══ Excerpted text ══

# real-time-voice-cloning

**Repository Path**: mirrors/real-time-voice-cloning

## Basic Information

- **Project Name**: real-time-voice-cloning
- **Description**: Real-Time Voice Cloning 是“Transfer Learning from Speaker Verification to Multispeaker Text
- **Primary Language**: Python
- **License**: MIT
- **Default Branch**: master
- **Homepage**: None
- **GVP Project**: No

## Statistics

- **Stars**: 92
- **Forks**: 37
- **Created**: 2019-08-22
- **Last Updated**: 2025-09-27

## Categories & Tags

**Categories**: tts

**Tags**: None

## README

# Real-Time Voice Cloning

This repository is an implementation of [Transfer Learning from Speaker Verification to
Multispeaker Text-To-Speech Synthesis](https://arxiv.org/pdf/1806.04558.pdf) (SV2TTS) with a vocoder that works in real-time. This was my [master's thesis](https://matheo.uliege.be/handle/2268.2/6801).

SV2TTS is a deep learning framework in three stages. In the first stage, one creates a digital representation of a voice from a few seconds of audio. In the second and third stages, this representation is used as reference to generate speech given arbitrary text.

**Video demonstration** (click the picture):

[![Toolbox demo](https://i.imgur.com/8lFUlgz.png)](https://www.youtube.com/watch?v=-O_hYhToKoA)

═══

* Exercise directions: According to the repository page on real-time voice cloning, how many stages does the SV2TTS framework have?

══ Record excerpts ══

Calculated properties

r2SCAN+rVV10 with HSE06 band edges run on Pb(111)–HfGeO₄(112) (scheelite type) interface finished: electron barrier = 3.00 eV
HSE06 + spin-orbit coupling run on Cd₀.₃₁₂₅Mg₀.₆₈₇₅Se₀.₀₆₂₅Te₀.₉₃₇₅/Hg₀.₃₁₂₅Zn₀.₁₈₇₅Cd₀.₅Te heterostructure on a (001) CdTe substrate finished: electron barrier from the first layer into the second = -0.875 eV, hole barrier from the first layer into the second = -0.610 eV, calculated first layer's gap = 2.245 eV, calculated second layer's gap = 0.760 eV
r2SCAN+rVV10 run on P4/nmm ZrSiSe(001) on Pnma Pt2Ge3(100) finished: work of separation = 0.91 J/m², shortest distance across = 2.62 Å, contact potential = 0.25 eV
DFT-HSE06 run on C in place of As at the interface of Au(001) on GaAs(001), 1.56×10¹⁴ per cm² (remark: an idealized interface; the same calculation in r2SCAN failed its lab check on Si and Ge) finished: energy relative to the main interface site (in place of As, in the interior of GaAs) = 0.65 eV, energy relative to the main interface site (in place of As, in the fourth atomic layer of GaAs) = 0.14 eV, energy relative to the main interface site (in place of As, in the second atomic layer of GaAs) = 0.00 eV
r2SCAN+rVV10 run on P4/nmm CaHCl(001) on Pnma NdGaO3(001) finished: work of separation = 0.55 J/m², shortest distance across = 2.48 Å, interface dipole = 0.66 eV
r2SCAN+rVV10 with HSE06 band edges run on WTeSe/PtTe₂ bilayer finished: electron barrier from the lower sheet into the upper = 0.050 eV
r2SCAN+rVV10 run on Cu₁₅Si₄(110) deposited on Sc₂O₃(110) finished: shortest distance across = 1.70 Å, interface dipole = 1.80 eV
HSE06 + spin-orbit coupling run on In0.875Ga0.125As0.875P0.125/AlP0.25Sb0.75 on InAs(110) finished: electron barrier from the first layer into the second = 1.161 eV, hole barrier from the first layer into the second = -0.128 eV, calculated first layer's gap = 0.301 eV, calculated second layer's gap = 1.335 eV
DFT-r2SCAN run on film of Ta₃Sn on ZnS(110) finished: interface energy = 0.56 J/m²
r2SCAN+rVV10 run on single-layer HfS₂/VTe₂ finished: unrelaxed work of separation = 0.296 J/m², spacing = 3.347 Å, work function of the contact = 4.825 eV, change of vacuum level on adding the sheet = 0.338 eV
r2SCAN+rVV10 run on ZrW₂(110) deposited on Si₃Ge(112) [diamond structure (110)] finished: shortest distance across = 2.40 Å, interface dipole = -0.90 eV
DFT-r2SCAN run on amorphous Al₂O₃ with a crystalline Cr₃Ir overlayer, with 2 O/nm² at the interface (remark: a learned potential made the glass; this method failed its lab check) finished: effective work function = 4.688 eV
r2SCAN+rVV10 with HSE06 band edges run on Pd(100)/ZrSiO₄(110) (remark: this method failed a lab check: a barrier's change between two metals on one substrate) finished: electron barrier = 2.38 eV, hole barrier = 4.10 eV
DFT-r2SCAN run on film of Au₃Cu on SiGe(001) finished: interface energy = 0.43 J/m²
HSE06 + spin-orbit coupling run on In₀.₁₈₇₅Al₀.₈₁₂₅Sb/InAs heterostructure on a (001) GaSb substrate finished: electron barrier from the first layer into the second = -1.385 eV, hole barrier from the first layer into the second = 0.341 eV, calculated first layer's gap = 1.307 eV, calculated second layer's gap = 0.263 eV
r2SCAN+rVV10 with HSE06 band edges run on R-3m KLaTe2(10-14) on F-43m InP(110) finished: valence offset (film less substrate) = -0.14 eV, conduction offset (film less substrate) = 0.44 eV
HSE06 + spin-orbit coupling run on InP/In0.8125Al0.1875As0.75P0.25 on InP(001) finished: electron barrier from the first layer into the second = -0.096 eV, hole barrier from the first layer into the second = -0.302 eV, calculated first layer's gap = 1.384 eV, calculated second layer's gap = 0.986 eV
DFT-r2SCAN run on amorphous Al₂O₃ with a RuY overlayer (remark: a learned potential made the glass; this method failed a lab check: effective work function on HfO₂) finished: effective work function = 3.297 eV
r2SCAN+rVV10 with HSE06 band edges run on ScAl₃(100)/tetragonal GeO₂(100) (remark: this method failed a lab check: a barrier's change between two metals on one substrate) finished: electron barrier = -0.24 eV, hole barrier = 3.99 eV
r2SCAN with HSE06 band edges run on Zr2Cu on β-Ga2O3(100) (remark: this method failed its lab check) finished: electron barrier = 0.01 eV, hole barrier = 4.17 eV
r2SCAN+rVV10 with HSE06 band edges run on Ti(0001)–TiO₂(101) (anatase structure) interface finished: electron barrier = -0.04 eV; vs measured: Ti on TiO2: Schottky barrier for electrons = 0.18 eV (oxide or sulphide film on metal contact, Schottky emission I-V-T)
r2SCAN+rVV10 run on monoclinic HfO₂(101̄) deposited on CaMg₂As₂(101̄1) finished: work of separation = 1.34 J/m², shortest distance across = 1.89 Å, interface dipole = 0.47 eV
r2SCAN+rVV10 run on Zr(0001)–Hf-terminated SrHfO₃(101) (orthorhombic perovskite type) interface (remark: this method failed a lab check: a work of adhesion's change between two substrates) finished: work of separation = 2.03 J/m², work of adhesion (at most twice the metal's surface energy) = 2.03 J/m², contact angle = 88 degrees
r2SCAN+rVV10 with HSE06 band edges run on single-layer HfSe₂/Ti₂CCl₂ (remark: this method failed a lab check: a barrier's change between two contacts, against spectra) finished: electron barrier = 0.245 eV, hole barrier = 0.891 eV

According to DFT-PBEsol, trigonal Cd2 S1 Te1 (P3m1) (ε_biax = +3% in the (0001) plane) has a strain perpendicular to the (0001) plane of -2.545 %. According to PBE+D3, demicheleite-(Br) (bismuth thiobromide) (Pnma) has a CBM effective mass of 0.39 m0. According to PET-MAD-S 1.6 (machine-learned potential), orthorhombic Cd1 F1 H3 Mg1 (Amm2) (remark: doubtful: the cell is unstable against strain in DFT) has a bulk modulus K of 55 GPa. At the DFT-PBEsol level, a nanosheet of Br1 I1 Sr1 shows a calculated band gap E_g of 4.43 eV. According to PET-OMAD-S (machine-learned potential), In2PSb (P-4m2) (P-4m2 order with 33% unlike pairs) has an energy difference ΔE with respect to the Pmm2 ordered configuration of -2.817 meV per atom. When unstrained SnO2 (P42/mnm) is measured, the volume is 11.97 Å³/atom (diffraction). At the DFT-PBE level, rutile tin(IV) oxide (P4_2/mnm) (ε_biax = +1% in the (001) plane) shows an atomic volume of 12.8 A^3/atom. According to DFT (r2SCAN), monoclinic Co4 Nb1 Ni3 Si4 (Pm) has a DOS within ~0.4 eV of E_F of 0.733 states/eV per atom. At the DFT-PBEsol level, tetragonal Bi2 Hf1 Sb4 Sr1 (P4/mmm) (1 GPa) (remark: doubtful: the k-mesh, or the interpolation on it, may be too coarse) shows a total density of states (TDOS) at E_F of 0.732 states/eV per atom. According to SevenNet-0 (machine-learned potential), orthorhombic Nb1 Sb1 Te4 (Cmmm) (remark: doubtful: it relaxed to a cell whose proportions differ from the given one's by over 8%) has a lowest zone-center optical phonon frequency (negative if imaginary) of -49.51 cm-1. In the lab, HfN (Fm-3m) shows a shear modulus of 174 GPa (rock salt), a Young's modulus of 420 GPa (ceramic, 298 K, stoichiometric, porosity unknown), a C11 of 679 GPa (rock salt) and a C12 of 119 GPa (rock salt). At the DFT (r2SCAN) level, δ-hafnium(III) nitride shows a DOS within ~0.4 eV of E_F of 0.284 states/eV per atom, a Hill shear modulus of 167.4 GPa, a Young's modulus (Voigt–Reuss–Hill average) of 419.4 GPa, a C11 of 502.1 GPa, a C12 of 236.5 GPa and a C13 of 114.0 GPa. According to PET-MAD-S 1.6 (machine-learned potential), a sheet of ZrS2 (+1.5% uniaxial strain along a shortest lattice vector) (remark: without LO-TO splitting) has an ω_max(Γ) of 333 cm-1. According to DFT-PBE, wurtzite CdS (P63mc) (at 3 GPa) has a lowest zone-center optical phonon frequency (negative if imaginary) of 38.49 cm-1. At the DFT (r2SCAN) level, orthorhombic O6 Si2 Sn1 (C222) (+3% biaxial strain parallel to (100), zero out-of-plane strain) shows a CBM effective mass of 0.61 m0. At the DFT (r2SCAN) level, monoclinic Cd1 Mg1 O3 Zn1 (P2_1) shows a cell length a of 3.365 Å, a unit-cell parameter b of 5.185 Å, a c of 9.162 Å, a mass per unit volume of 5.285 g/cm^3, a mean nearest-neighbour (NN) spacing of 2.007 Å and an angle between the a and c axes of the conventional cell of 100.6 degrees. According to SevenNet-l3i5+D3(BJ) (machine-learned potential), monoclinic Ge1 O16 Ti1 Zr6 (C2) (ε_biax = -3.6% in the (001) plane) has a ΔE vs. the undeformed cell of 17.78 meV per atom and a mean in-plane stress (negative in compression) of -8.121 GPa. In the lab, Al2Te3 (phase not stated) shows a band gap of 2.4 eV. At the HSE06@PBE level, rhombohedral dialuminum tritelluride (R-3c) (remark: doubtful: the step to a band edge, which was taken from another method's bands, may not hold here) shows a calculated band gap E_g of 0.75 eV. At the LAK level, a nanosheet of S1 Sb2 Te2 (ε_biax = +1.5% in plane) (remark: doubtful: the k-points may have missed a band edge, or a crossing of bands) shows a conduction band minimum below the vacuum level of 5.21 eV. At the HSEsol level, orthorhombic Nb1 O4 Ru1 (Cmmm) (+1.6% axial strain along [100] at fixed cross-section) shows a magnetization M of 0.18 Bohr magnetons per atom. At the SevenNet-l3i5 (machine-learned potential) level, CoRu2Ni (Cm) shows a Hill shear modulus of 67.60 GPa, a Young's modulus (Voigt–Reuss–Hill average) of 184.4 GPa, a Hill-averaged Poisson ratio of 0.364, a longitudinal wave velocity of the polycrystalline aggregate of 5.423 km/s, an isotropic aggregate V_S of 2.506 km/s and an elastic Debye temperature θ_D of 363.8 K. According to DFT-PBEsol, Sr2H2ClBr (P4mm) (at 12 GPa) has a lowest zone-center optical phonon frequency (negative if imaginary) of 109.5 cm-1, an average ε_∞ of 4.361, an orientationally averaged refractive index in the long-wavelength limit of 2.088 and a Δn (n_e − n_o) of 0.014. Measurements on HfTiO4 (orthorhombic, Pbcn) find an optical gap of 3.42 eV (film, annealed, indirect allowed transition, XPS Hf:Ti 0.38:0.62, optical absorption). At the DFT-PBE level, HfTiO4 (Cm) (+3% biaxial strain in the (010) plane, other dimensions held) shows a calculated band gap E_g of 2.97 eV. In the lab, Cu2CdSnSe4 (I-42m) shows a volume of 24.26 Å³/atom (diffraction). At the DFT-PBEsol level, stannite Cu2CdSnSe4 (I-42m) shows an atomic volume of 24.1 A^3/atom. According to DFT-PBEsol, cubic Mg4 N4 V1 (P-43m) (AFM, alternating (111) planes) has a magnetization M of 0.00 Bohr magnetons per atom. At the PBE+D3(BJ) level, hexagonal Bi1 Se4 V1 (P-6m2) shows a DOS within ~0.2 eV of E_F of 0.539 states/eV per atom, a spin polarization P close to the Fermi level of -10.79 % and a maximum local spin moment of 1.018 μ_B.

First-principles data

## As1 Au2 Cs4 P1 (Amm2)
HSE results
volumetric mass density: 5.840 g cm⁻³
nearest-neighbor distance averaged over all atoms: 3.055 angstrom
a-axis length: 6.817 angstrom
b lattice parameter: 11.07 angstrom
lattice parameter c: 7.776 angstrom
⟨d_NN⟩ (As site, 2-fold coordination): 2.512 angstrom

## Co2NiAl3 (P3m1)
EAM (force field) results
bulk elastic modulus: 74 GPa

## Co6 Si5 Ti1 (Cmmm)
r²SCAN results
total magnetic moment per atom: 0.50 μB per atom

## P2 Pb1 Pd7 (I4/mmm), biaxially strained by +2.4% in the (001) plane, cell otherwise fixed
r²SCAN results
E(ε) − E(0): 19.82 meV atom⁻¹
avg. in-plane stress (+ = tension): 7.752 GPa

## Ru2NiAl3 (P4/mmm)
MACE-MPA-0 (machine-learned potential) results
volume per atom: 13.1 A^3/atom

## MgC₂ (magnesium dicarbide) (P4₂/mnm), biaxially strained by -0.8% in the (001) plane
r²SCAN results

═══

* Output of the exercise: Three stages.